Question: Basically, is called now public enemy number one when it comes to climate change?
Secretary-General: Not public enemy number one because, unfortunately, there are many public enemies. But this is clearly it on the top of the list.
Question: The same research will be cited from earlier in the week. It showed the major part the Mekong Delta submerged by 2015, bordering all the way up to border of Cambodia. What does that foretell for regional security?
Secretary-General: I think it shows that climate change is not totally a threat from the point of view of the well-being of people, climate change is today one of the key factors of increase the insecurity and even conflicts. If you look at the Sahel, one of the drivers of the conflict in the Sahel is climate change. And these the droughts produced by climate change, putting a bigger and bigger stress in the relations between farmers and herders. So climate change is a security problem and needs to be addressed also as a security problem.
Question: Do you have any comment on the dozens Vietnamese who died in trucks in the UK and is enough being done to combat these sophisticated trafficking networks you refer to that lead to these kinds of tragedies?

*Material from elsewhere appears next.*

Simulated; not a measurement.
{"formula": "SrNiO3", "space_group": "P6_3/mmc", "property": "surface energy and band edges", "of": {"face": "(1 1 -2 0)", "termination": "O, with SrNiO at 1.24 Å beneath it as cut"}, "method": {"name": "r²SCAN+U (U = 2.4 eV on Ni) on a slab, with HSE06 for the band edges that are marked so", "program": "dft", "known_error": "In our tests on ten faces, ionisation energies were on average 0.4 eV off in HSE06 and 0.8 in r²SCAN, and up to 1.1 and 1.7 too low (MgO), and seven faces' affinities 0.3 and 0.4 eV off on average, and up to 0.9 and 1.2; the surface energy is untested. No slab in those tests had a U."}, "notes": ["The band edges are the crystal's own, and leave out the face's states in the gap.", "The cut breaks 36.3 Sr–O (2.69 to 2.90 Å) bonds per nm², for the two new faces together.", "With a U, the d or f electrons at a face may have several states, and no other was sought.", "The slab is bare and stoichiometric. A learned potential (PET-OMat) chose its cut and starting positions, from which r²SCAN+U relaxed it, with its middle held. A reconstruction may have been missed.", "The remaining notes are on the crystal's structure and ground state.", "In a compound of low-spin Fe, Co or Ni without moments, the gap in r²SCAN+U can be too wide as well as too narrow."], "caution": "Some of these results are doubtful; see the notes after them.", "values": {"surface_energy_J_per_m2": 1.1, "ionisation_energy_eV": 6.5, "electron_affinity_eV": 4.74, "ionisation_energy_hse06_eV": 7.42, "electron_affinity_hse06_eV": 4.39, "gap_at_face_eV": 1.19, "filled_surface_states_above_valence_top_eV": 0.57, "tensile_surface_stress_averaged_over_directions_N_per_m": -0.4, "outer_atoms_move_out_from_slab_middle_A": {"O": -0.12}}, "structure": {"cell": {"a": 5.379, "c": 4.734}, "sites": [["Sr", "2c", "1/3", "2/3", 0.25], ["Ni", "2a", 0, 0, 0], ["O", "6h", 0.8459, 0.6918, 0.25]], "relaxed_in": "r²SCAN+U (U = 2.4 eV on Ni)", "starting_structure": "a calculated one from the Materials Cloud three-dimensional crystals database, as copied in the data set Massive Atomic Diversity", "slab": {"atoms": 60, "thickness_A": 16.1, "surface_cell": {"a": 4.73, "b": 9.32, "gamma": 90.0}}}, "ground_state": {"method": "r²SCAN+U", "program": "dft", "energy_above_hull_meV_per_atom": 17, "magnetic_order": "none"}, "notes_on_the_results": {"notes": ["Relaxed in the learned potential, the crystal itself gains a little by distorting, which may have lowered this surface energy by up to 0.10 J/m².", "The band edges in HSE06 rest on its gap for the crystal, of 3.03 eV. If this gap lies between the filled and the empty d levels of Ni, HSE06 may overstate it, since in pyrite it sets such levels over 1 eV farther apart than GW does (Zhang and Jiang, 2021, Front. Chem. 9, 747972).", "The remaining notes are on the crystal's structure and ground state.", "The crystal lies 17 meV per atom above another structure of this formula, one from our own calculations in space group Pnma."]}, "run_times": {"this_property": ["The learned potential PET-OMat, first guess at the structure, which DFT may not use (10 atoms): 13 s on 4 vCPUs (AMD EPYC).", "The learned potential PET-OMat, screening and relaxations of candidate slabs, 3 runs (at most 128 atoms): from 1.9 min (1 face) to 5.7 min (12 faces) on 16 vCPUs, summing to 9.9 min.", "r²SCAN+U relaxation in a fixed cell, 7 runs (cell with vacuum): from 23 s (30 atoms, 12 k-points, 4 steps) to 25 min (80 atoms, 28 k-points, 8 steps) on 16 vCPUs, summing to 57 min.", "r²SCAN+U single point, 6 runs: from 10 s (10 atoms, 135 k-points) to 2.6 min (40 atoms, 15 k-points, cell with vacuum) on 4 vCPUs (AMD EPYC), summing to 6.2 min.", "r²SCAN+U single point, 5 runs: from 24 s (50 atoms, 20 k-points, cell with vacuum) to 3.6 min (50 atoms, 66 k-points, cell with vacuum) on 16 vCPUs (AMD EPYC), summing to 11 min.", "r²SCAN+U single point (80 atoms, 66 k-points, cell with vacuum): 17 min on 32 vCPUs (AMD EPYC).", "r²SCAN+U single point with band energies, 2 runs (cell with vacuum): 58 s (60 atoms, 15 k-points, bands at 18 k-points) and 2.2 min (50 atoms, 20 k-points, bands at 28 k-points) on 16 vCPUs (AMD EPYC).", "r²SCAN+U single point with band energies, 2 runs (10 atoms, bands at 1 k-point): 8 s (80 k-points) and 9 s (5×5×5 k-mesh) on 4 vCPUs (AMD EPYC).", "r²SCAN+U single point with band energies (80 atoms, 66 k-points, bands at 18 k-points, cell with vacuum): 18 min on 32 vCPUs (AMD EPYC).", "HSE06 single point with band energies (10 atoms, 5×5×5 k-mesh, bands at 2 k-points): 25 s on 16 vCPUs (AMD EPYC).", "HSE06 single point, 3 runs (cell with vacuum): from 3.0 min (30 atoms, 9 k-points) to 20 min (50 atoms, 8 k-points) on 16 vCPUs (AMD EPYC), summing to 31 min.", "Together these used 49 vCPU-hours.", "These runs were for 3 cuts of its faces together."]}}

Secretary-General: Well, as I said, first of all, we need to organize migration because you if you organize migration, if migration is legal, traffickers and smugglers will not have a business. It is because there is not enough organized migration that traffickers and smugglers have a business and a very profitable business. And so we need to not only organize migration, but also increase the opportunities for legal migration.
But we need to have a much more effective international cooperation in relation to trafficking of human beings. I would like to see the same commitment that exists today in international cooperation of police, intelligence services, security agencies, I would like to see the same international cooperation for the trafficking of human beings that the international cooperation has for drug trafficking. Because the trafficking of human being is an even more hideous crime than drug trafficking. But unfortunately, I still see more effort of the international community in relation to drug trafficking and, of course that effort needs to be maintained, then the effort that is necessary in international coordination to effectively crack down on smugglers and traffickers because that crime is, in my opinion, the most hideous crime we have in today’s world.
Question: I would also go back to the topic of climate change. You mentioned the effects of rising sea waters when coastal cities in the present might be affected. The Mekong River drying up in parts of Thailand, where it has dried up so much that you could almost walk over to Laos, for example. Was the issue of river management discussed?
Secretary-General: That was not specifically discussed in today’s meeting. But when I was Prime Minister of Portugal, I’m very proud of the fact that we established the landmark agreements on the management of our common water resources with Spain. That agreement was very difficult to negotiate. But it was such a success that after that nobody has ever discussed the problem and the two countries have been able to manage, together, what are our common resources. My recommendation in other parts of the world where this problem exists, and namely the Mekong River, is international cooperation is agreement among states to create a situation in which all can benefit from the most precious resources of all that is water.